We foresee the banking and financial services industry responding positively, prioritising fraud risks and proactively seeking out stronger fraud prevention capabilities. Demand for next-generation financial crime platforms that can track risk across the complete customer lifecycle will increase. From onboarding through to transactions, FIs will increasingly demand solutions that can manage identity verification and transaction monitoring, detecting sophisticated patterns of fraud and money laundering while supporting enhanced regulatory reporting.

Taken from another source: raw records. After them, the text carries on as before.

Task: estimate the HSE06-D3//r2SCAN+rVV10 result for AlMe2Cl adsorbed on Ge(110) with one H on each top Ge atom (molecular adsorption, coverage 0.74 nm⁻²) (remark: not checked against measurements; counts from the monomer, though the vapour can be largely dimers).
Answer: adsorbate binding energy Eb (more negative = stronger binding) -0.67 eV

Task: estimate the ωB97M-V//ωB97X-D3(BJ) result for the gas-phase ion-pair formation e⁻ + TaF5(CO) → TaF4(CO)⁺ + F⁻ + e⁻ (remark: not checked against measurements).
Answer: Eth (thermochemical, 0 K) 9.91 eV

Q: What does rev-vdW-DF2//r2SCAN+rVV10 give for the reaction O(surface) + 2 HF(g) → 2 F(surface) + H2O(g) on initially bare monoclinic ZrO2(-111), after replacing 0.8 O per nm² by 2 F each (1.33 nm² cell) (remark: not checked against measurements)?
A: The mean reaction energy between zero coverage and this coverage is -2.36 eV.

Q: What does r2SCAN on HSE06 geometries give for the (P_Si–C_O) defect complex in quartz (SiO2) (space group No. 154) (charge 0, spin 1/2, about C1 symmetry, nucleus: O with 1 P at 1.57 Å and 1 Si at 1.64 Å, 2.65 Å from the atom with the most spin)?
A: The eQV_zz/h at the ¹⁷O nucleus is -7.01 MHz and the spin-up minus spin-down electron count in the atom's Voronoi cell is 0.040 electrons.

Task: estimate the HSE result for nitrogen vacancy near the interface of silicon (001) with Si2N2O (layer: amorphous Si2N2O, distance from interface 2: 4.6 Å, bonded atoms: 3 Si) (remark: one site in one model; shallow levels aren't counted).
Answer: thermodynamically stable charge state across the entire band gap of Si 1 e

Q: What does RPBE//rev-vdW-DF2 give for MoO(OH)N adsorbed on Mo/N-terminated β-Mo2N(001) (remark: the same calculation in rev-vdW-DF2 missed its lab check)?
A: The formation energy relative to Mo(s), NH3(g), H2O(g) and H2(g) is -1.10 eV.

Q: What does ωB97M-V//PBE0-D3(BJ) give for the gas-phase reaction Ti(C5Me5)(OiPr)3 → Ti(C5Me5)(OH)(OiPr)2 + propene (remark: not checked against measurements)?
A: The heat of reaction at 298 K (ΔH, negative if exothermic) is 74.9 kJ/mol, the ΔG (298 K, 1 bar) is 20 kJ/mol, the ΔG (500 K, 1 bar) is -21 kJ/mol and the ΔG (700 K, 1 bar) is -62 kJ/mol.

Task: estimate the LAK on r2SCAN geometries result for an O atom (neighbours Ga at 1.88 Å (which has 4 O), Zn at 2.09 Å (5 O), In at 2.21 Å (4 O), In at 2.36 Å (5 O); 3.15 Å from the defect) at an O vacancy (charge +1; the missing O was bonded to 2 In and 1 Zn; nearest metals In at 1.9 Å, In at 1.9 Å, Zn at 2.9 Å, Zn at 3.4 Å and Ga at 3.6 Å) in amorphous InGaZnO4 (remark: a learned potential made the glass; this form is never the stable one in HSE06).
Answer: l = 0 component of the spin population in the atom's PAW augmentation sphere 0.009 electrons and on-site p spin magnetisation within the PAW radius 0.091 electrons

Q: What does RPBE ΔSCF on r2SCAN+rVV10 geometries give for a surface W atom (bonded to 10 W, and to As of the adsorbate; 0.1 Å above the adsorbate-free surface's top heavy atom) beside reacted AsH3 (split into As (on W) and 3 × H (on W)) on bare W(110) (coverage 0.88 per nm²) (remark: its lab check passed, but had no case like this; other products may be lower)?
A: The tungsten 4f7/2 electron binding energy below the Fermi level after calibration against a single experimental peak is 31.25 eV and the ΔBE(W 4f7/2) vs. the substrate peak is -0.14 eV.

Task: estimate the RPBE//rev-vdW-DF2 result for Ti(C2H5)F3* → Ti(C2H4)F3* + H* on the Al-terminated Al3Ti(110) surface (remark: the barrier may be too low, as DFT didn't follow the whole path).
Answer: barrier height from the adsorbed reactant to the transition state 0.68 eV

Q: What does LC-ωPBE-D3(BJ)/SMD//B3LYP-D4 give for the reaction of the F⁻ anion with Si(GeH3)3–GeH3 (model compound for SiGe) that cleaves the Si–Ge linkage in water (microsolvated by 3 extra waters, 1 mol/L etchant, associative route) (remark: this method missed its lab check; ωB97M-V's barriers for Ge and SiGe are far above those from measured etch rates)?
A: The largest free energy barrier at 25 °C measured from the reactants or any preceding minimum is 125.3 kJ/mol and the log10 k (Eyring, per bond, k in s⁻¹, 25 °C, 1 M etchant) is -9.2.

Task: estimate the harmonic transition-state theory on rev-vdW-DF2 result for the reaction MoO2Cl2* + SiCl3* → MoO2Cl* + SiCl4* on Mo/Si-terminated tetragonal MoSi2(110) (remark: this method missed its lab check on barriers).
Answer: common logarithm of the rate constant of the forward reaction in s⁻¹ per site, at 200 °C and unit coverages 5.0, common logarithm of the rate constant of the forward reaction in s⁻¹ per site, at 300 °C and unit coverages 6.5, common logarithm of the rate constant of the forward reaction in s⁻¹ per site, at 400 °C and unit coverages 7.5 and log10 of the reverse rate constant in s⁻¹ at 300 °C, per site at unit coverages 10.0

First-principles data

Within PBE+D3(BJ), a freestanding sheet of ordered Zr₀.₅Ti₀.₅Br (two monolayers stacked with a 180° twist, bromine above titanium) (remark: doubtful) is found to have a WF of 4.11 eV. A freestanding sheet of carbon was studied in r2SCAN+rVV10 (remark: doubtful), where its WF equals 4.28 eV. Within r2SCAN+D3(BJ), a sheet of ZnIn2S4 (two layers, turned 180°, S over a deeper S) (remark: doubtful) is found to have a WF of 7.13 eV. Within rev-vdW-DF2, a freestanding sheet of B₂CTe (remark: doubtful) is found to have a WF of 3.19 eV. A freestanding sheet of ordered PtS₀.₅Te₀.₅ (2L, parallel, top-layer S over bottom-layer Te) was studied in PBE+D3(BJ) (remark: doubtful), where its WF equals 4.59 eV. A freestanding sheet of TiSSe (2L, parallel, top-layer Se over bottom-layer Ti) was studied in r2SCAN meta-GGA (remark: doubtful), where its WF equals 5.63 eV. A freestanding sheet of NbSSe (two monolayers stacked with a 180° twist, selenium above sulfur) was studied in DFT-LDA (remark: doubtful), where its WF equals 6.06 eV. A freestanding sheet of tantalum disulfide (double layer, 180° relative rotation, S facing a hollow of the other layer) was studied in r2SCAN meta-GGA, where its WF equals 6.08 eV. Within DFT-LDA, a freestanding sheet of In₂GaSe₄ (two monolayers stacked with a 180° twist, selenium above indium) (remark: doubtful) is found to have a WF of 4.49 eV. A freestanding sheet of WSTe (2L, parallel, top-layer S over bottom-layer Te) was studied in DFT (PBE) (remark: doubtful), where its WF equals 3.06 eV. A sheet of VS2 (two layers, turned 180°, S over S) was studied in r2SCAN meta-GGA, where its WF equals 5.59 eV. A freestanding sheet of GeSb₂Se₄ (2L, parallel, top-layer Se over bottom-layer Sb) was studied in DFT-LDA (remark: doubtful), where its WF equals 4.81 eV. A freestanding sheet of TlGaSeTe (double layer, 180° relative rotation, Te facing a hollow of the other layer) was studied in PBE+D3 (remark: doubtful), where its WF equals 4.49 eV. Within DFT (PBE), a sheet of ZrTe2 (two layers, turned 180°, Te over Te) is found to have a WF of 4.77 eV. A sheet of GeSe2 (two layers, parallel, Se over Se) was studied in DFT-LDA, where its WF equals 5.80 eV. Within PBEsol+D3, a freestanding sheet of SbGaSe₂Te (two monolayers stacked with a 180° twist, selenium above antimony) (remark: doubtful) is found to have a WF of 4.07 eV. A sheet of GeGaSbTe4 (two layers, turned 180°, Te over Ga) was studied in rVV10 (remark: doubtful), where its WF equals 5.02 eV. A freestanding sheet of indium(III) telluride (untwisted bilayer, Te over a subsurface Te site of the other layer) was studied in PBE+D3(BJ), where its WF equals 5.19 eV. Within rev-vdW-DF2, a freestanding sheet of HgGeSe₂ (double layer, 180° relative rotation, Se facing a hollow of the other layer) (remark: doubtful) is found to have a WF of 5.75 eV. Within DFT (PBE), a freestanding sheet of SnSeTe (2L, θ = 180°, Te atop Te) (remark: doubtful) is found to have a WF of 5.53 eV. Within PBE+D3(BJ), a freestanding sheet of GeScSbSe₄ (2L, θ = 180°, Se atop Se) (remark: doubtful) is found to have a WF of 4.87 eV. Within vdW-DF-cx, a freestanding sheet of titanium disulfide is found to have a WF of 5.81 eV. Within DFT-LDA, a freestanding sheet of niobium diselenide (double layer, 180° relative rotation, Se facing a hollow of the other layer) is found to have a WF of 5.83 eV. A freestanding sheet of zinc thioaluminate was studied in r2SCAN meta-GGA (remark: doubtful), where its WF equals 3.06 eV. A freestanding sheet of Cd₂AsBr (two monolayers stacked with a 180° twist, cadmium above bromine) was studied in PBE+D3(BJ) (remark: doubtful), where its WF equals 4.51 eV. A sheet of TaSSe was studied in rev-vdW-DF2 (remark: doubtful), where its WF equals 5.83 eV. A freestanding sheet of ZrSeTe (two monolayers stacked with a 180° twist, selenium above zirconium) was studied in PBE+D3(BJ) (remark: doubtful), where its WF equals 4.89 eV. Within PBE+D3(BJ), a freestanding sheet of HfSTe (2L, θ = 180°, Te atop Te) (remark: doubtful) is found to have a WF of 4.76 eV. Within PBE+D3(BJ), a freestanding sheet of Ge₂P₂Te (2L, θ = 180°, P atop P) is found to have a WF of 4.84 eV. Within rev-vdW-DF2, a freestanding sheet of titanium diselenide (2L, parallel, top-layer Se over bottom-layer Ti) is found to have a WF of 5.52 eV. Within PBE+D3(BJ), a freestanding sheet of GeSSe (2L, θ = 180°, Se atop Se) is found to have a WF of 5.98 eV. Within rev-vdW-DF2, a sheet of MgSiS3 (two layers, parallel, S over Si) (remark: doubtful) is found to have a WF of 5.13 eV.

In 2023, regulatory pressures will bring greater alignment between ‘traditional’ financial services, like banking and investments and ‘new’ finance, including crypto and buy now pay later (BNPL). This alignment will span many areas of regulation, including know your customer (KYC), anti-money laundering (AML), affordability, management of customer funds and business processes. Increased crypto regulation will help digital currencies emerge from the crypto winter, building trust in the sector and among investors.
Increased regulatory oversight is coming to the online gaming industry also. In Latin America, new regulatory frameworks will bring greater protection for players and new markets for iGaming operators. In the UK, regulation on player affordability will mitigate gambling harms and take a step towards a ‘single customer view’ of a player’s spend across all licensed operators. Better player protection will help operators build trust in the sector.
For Australia and New Zealand, 2022 was an unprecedented year with a record number of malicious, large-scale data breaches affecting well-known organisations. As a result of these cyberattacks, protecting individuals’ personal identity data and advancing secure methods to verify digital identities has moved further up the business agenda in 2023.
Here, as elsewhere in world, we anticipate increasing demand from business for solutions that offer a holistic view of the customer lifecycle, from onboarding through to in-life activity. Interest in secure, biometric methods of identity proofing will continue to grow. Demand for advanced data analytics and transaction monitoring to flag suspicious patterns of behaviour and suspect transactions will also increase. More and more businesses will seek out a seamless platform that brings together automated identity and fraud monitoring capabilities while keeping their customers’ data safe and improving their operations.
As technology, regulations and consumer demand combine to drive higher standards in secure digital identity verification, we should continue to demand inclusivity. In 2023, we will continue to work with Women in Identity to build a Code of Conduct for vendors and policymakers that limit the human impact of identity exclusion.
In a world where proving and trusting digital identities is central to how we live, work, socialise, buy, rent and borrow, no one should be left behind. Especially in a year when economic pressures will make it more difficult for both businesses and consumers, it will be essential to take action to avoid identity exclusion. By using multiple data sources, not just financial data that prejudice against thin-file consumers, or by using alternative identity-proofing processes that don’t discriminate against race, gender, age or ability, customer and citizen transactions can take place safely and inclusively for everyone.